Prove $\sin^2(x)<\sin(x^2)$ for $0<x<\sqrt{\frac{\pi}{2}}$

I'm trying to prove $\sin^2(x)<\sin(x^2)$ for $0<x<\sqrt{\frac{\pi}{2}}$.

Attempt: This is equivalent to showing $f(x)=\sin(x^2)-\sin^2(x) = \sin(x^2)-\left(\frac{1-\cos(2x)}{2}\right)>0$. Since $f(0)=0$, if we show $f$ is increasing we are done. $f'(x) = 2x\cos(x^2)-\sin(2x)$ but I can't see why it's greater than zero.

Solution 1:

Finishing ellya's proof: For $x>1$ we have $$\sin^2(x)< \sin(x) < \sin(x^2)$$ Since $\sin(x)$ is increasing in our domain.
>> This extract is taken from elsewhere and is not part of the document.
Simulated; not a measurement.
{"formula": "Co2Ni3Ir", "space_group": "Cmmm", "property": "relaxed structure and formation energy", "method": {"name": "r²SCAN", "program": "dft", "known_error": "On magnetic metals in our tests, it missed measured formation enthalpies by 0.08 eV per atom and volumes by 2% on average. Its competing phases and elements may have used any of our builds. Put on one zero, their energies agreed within 0.13 meV per atom in nine of ten, but about one magnetic run in fifty ended in another state."}, "notes": ["A learned potential took the relaxation's first steps, and DFT finished it. No distortion of lower symmetry was looked for, except any that an order of spins or orbitals brings, so the crystal may be unstable against one.", "The values with spin–orbit coupling rest on a further run, with no atom moved and the spins started along c. All the others leave it out.", "The hull is built from a list of measured and predicted phases of these elements, in the same method. Most of those were relaxed by a learned potential and then loosely by DFT, which in a few left the potential's cell as it was.", "In our tests the cohesive energies of 22 transition metals missed by 0.4 eV per atom on average, and a compound carries its elements' errors in proportion.", "The states at the Fermi level are averaged over about 0.1 eV.", "A label such as Ni1 counts that element's sites, in the structure's order.", "The formation energy is relative to ferromagnetic fcc Co (lower in r²SCAN than its usual form), ferromagnetic fcc Ni and fcc Ir.", "Our list of phases has no other structure of this formula, so none was compared.", "r²SCAN puts the magnetic metals Cr, Fe and Co too low in energy beside many of their compounds, so one that has been made can seem unstable, most of all where that element is among its competing phases. In our tests, the formation energies of CoSb, Co₂P, Zr₂Co, HfCo₂, FeGe, FeSi and Cr₃Si lay about 0.1 to 0.2 eV per atom above measured ones, but those of Pt's alloys with Cr or Fe (CrPt₃, FePt, FePt₃ and Fe₃Pt) lay about as far below.", "The magnetic orders were compared without spin–orbit coupling, which is strong on Ir, and can change which is lowest.", "r²SCAN can give a metal moments that are too large, or that the real one lacks, and can choose the wrong order."], "structure": {"cell": {"a": 3.577, "b": 10.409, "c": 3.678}, "sites": [["Co", "4i", 0, 0.3299, 0], ["Ni", "2c", 0.5, 0, 0.5], ["Ni", "4j", 0, 0.1695, 0.5], ["Ir", "2a", 0, 0, 0]], "relaxed_in": "r²SCAN", "before_relaxation": {"source": "a calculated one from the Alexandria database", "space_group": "Cmmm", "cell": {"a": 3.573, "b": 10.645, "c": 3.676}, "sites": [["Co", "4i", 0, 0.3294, 0], ["Ni", "2c", 0.5, 0, 0.5], ["Ni", "4j", 0, 0.1701, 0.5], ["Ir", "2a", 0, 0, 0]]}}, "values": {"formation_energy_eV_per_atom": -0.008, "energy_above_hull_meV_per_atom": 15, "cohesive_energy_eV_per_atom": 5.1, "band_gap_eV": 0.0, "states_at_fermi_level_per_eV_per_atom": 0.58, "unenhanced_sommerfeld_coefficient_mJ_per_K2_per_mol_of_atoms": 1.37, "density_g_per_cm3": 11.79, "volume_Å3_per_atom": 11.41, "magnetic_order": "ferromagnetic", "kind_of_order_is_decided_in_this_method": true, "net_moment_μB_per_formula_unit": 7.07, "formation_energy_with_spin_orbit_eV_per_atom": -0.011, "band_gap_with_spin_orbit_eV": 0.0, "states_at_fermi_level_with_spin_orbit_per_eV_per_atom": 0.6, "dimensions_of_bonding": 3, "is_polar": false, "nearest_neighbours_Å": {"Co–Co": 2.44, "Ni–Ni": 2.45, "Co–Ir": 2.52}, "neighbours": {"Co": "2 Co at 2.44 Å, 8 Ni (2 at 2.48, 2 at 2.55 and 4 at 2.57 Å) and 2 Ir at 2.52 Å [cuboctahedron]", "Ni1": "4 Ni at 2.51 Å, 4 Co at 2.55 Å and 4 Ir at 2.57 Å [cuboctahedron]", "Ni2": "4 Ni (2 at 2.45 and 2 at 2.51 Å), 6 Co (2 at 2.48 and 4 at 2.57 Å) and 2 Ir at 2.55 Å [cuboctahedron]", "Ir": "4 Co at 2.52 Å and 8 Ni (4 at 2.55 and 4 at 2.57 Å) [cuboctahedron]"}, "shortest_distances_of_other_pairs_Å": {"Ir–Ir": 3.58}, "lowest_mixture_of_other_formulas": [{"formula": "CoNi", "space_group": "Pmma", "share_of_atoms": 0.667, "formation_energy_eV_per_atom": -0.024, "structure_is_from": "our own calculations"}, {"formula": "NiIr", "space_group": "I4_1/amd", "share_of_atoms": 0.333, "formation_energy_eV_per_atom": -0.021, "structure_is_from": "Alexandria"}], "energy_above_that_mixture_meV_per_atom": 15}, "run_times": {"relaxation_and_ground_state": ["The learned potential PET-OMat, first guess at the structure, which DFT may not use (6 atoms): 11 s on 4 vCPUs (AMD EPYC).", "r²SCAN single point, 14 runs (6 atoms): from 8 s (160 k-points, spin-polarised) to 81 s (1,344 k-points, spin-polarised) on 4 vCPUs, summing to 9.4 min.", "r²SCAN single point, 21 runs (12 atoms, spin-polarised): from 5 s (324 k-points, light settings) to 59 s (378 k-points, light settings) on 16 vCPUs, summing to 8.3 min.", "r²SCAN relaxation, 5 runs (spin-polarised): from 16 s to 40 s (both of those: 12 atoms, 288 k-points, 6 steps) on 16 vCPUs, summing to 2.2 min.", "r²SCAN single point with band energies (6 atoms, 1,344 k-points, bands at 491 k-points, spin-polarised): 11 s on 16 vCPUs (AMD EPYC).", "r²SCAN single point with density of states (6 atoms, 288 k-points, 2,304-point k-mesh for the density of states, spin-polarised): 15 s on 16 vCPUs (Intel Xeon).", "r²SCAN+SOC single point with density of states (6 atoms, 288 k-points, 2,304-point k-mesh for the density of states): 22 s on 16 vCPUs (AMD EPYC).", "Together these used 3.7 vCPU-hours."]}}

For $x\le1$: $$\cos(x^2)\ge\cos(x), x>\sin(x)\implies 2x\cos(x^2)>2\sin(x)\cos(x)=\sin(2x)$$

Solution 2:

My thoughts at the moment are to take a step back from what you have put, and see that on $0\lt x\lt\sqrt{\frac{\pi}{2}}$ , $\sin(x)\lt1$ so here $\sin^2(x)\lt\sin(x)$, now it is a question of showing that $\sin(x)\lt \sin(x^2)$